(Text excerpt)

Nov 16, 2010

How to Live Green in CEE

When I moved to Budapest, I was pleasantly surprised by the many earth-friendly habits ingrained in daily life...from the clothes line installed in my kitchen to the shopping carts and whicker baskets in the markets. At Home Real Estate agency encourages our blog readers to consider the environment in your household and daily life. How can one maintain a sustainable lifestyle while living in Bratislava, Budapest, Moscow, Prague and Warsaw?


Windows and doors
More Budapest Properties with Solar Paneling
Solar panels at this Budapest home
  • For strong sun in the summer, apply nonadhesive window film. They reduce sunlight during the day and protect fabrics from fading. The non-stick material is easy to add to and remove from windows, while modern designs allow you to make an inexpensive upgrade to your home décor.

Nonadhesive film design by Maria Liv
  • Reseal windows and doors with caulk to ensure heat does not leek out. Install weather-stripping on outside doors. 
  • Leave your curtains and shades open during the day. Sunlight seeps in and will help maintain warmth.

(End Text excerpt)

• **Complete the following**
1) According to the text on living green, what should be installed on outside doors?
2) Check these statements against the text on living green and say yes or no for each, quoting the words that decide it: (a) The clothes line was installed in the writer's kitchen. (b) Curtains and shades should be kept closed during the day. (c) The non-stick material is hard to remove from windows.
3) List every city that is named in the text on living green.

(Study material)

Computed values

We ran r2SCAN with HSE06 band edges on a dysprosium-on-silver substitution in AgSnO(PO4) (#15) (at the chemical potentials of the host's decomposition phases) (remark: further charges may be stable) and found that its defect formation energy with EF halfway between the VBM and CBM is 2.46 eV.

Calculated properties

LiLa3Ta2O8F4 (C2/c), ion: Bi3+, site: La1 by r2SCAN with spin-orbit coupling, ΔSCF scaled to measurement => energy of Bi³⁺'s A band in absorption 4.47 eV, energy of Bi³⁺'s emission 2.90 eV
SrLaTaO4F2 (P-1, no. 2) by r2SCAN with spin-orbit coupling, ΔSCF scaled to measurement => energy of Bi³⁺'s A band in absorption 4.67 eV
LuSc3O6 (Ia-3, no. 206) by r2SCAN with spin-orbit coupling, ΔSCF scaled to measurement => energy of Bi³⁺'s A band in absorption 3.27 eV
Sr2ScInO4F2 (P21/c, no. 14) by r2SCAN with spin-orbit coupling, ΔSCF scaled to measurement => energy of Bi³⁺'s A band in absorption 3.17 eV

(End Study material)

• **Responses per task**
1) Weather-stripping.

2) (a) Yes: "the clothes line installed in my kitchen". (b) No: "Leave your curtains and shades open during the day". (c) No: "The non-stick material is easy to add to and remove from windows".

3) Bratislava, Budapest, Moscow, Prague and Warsaw.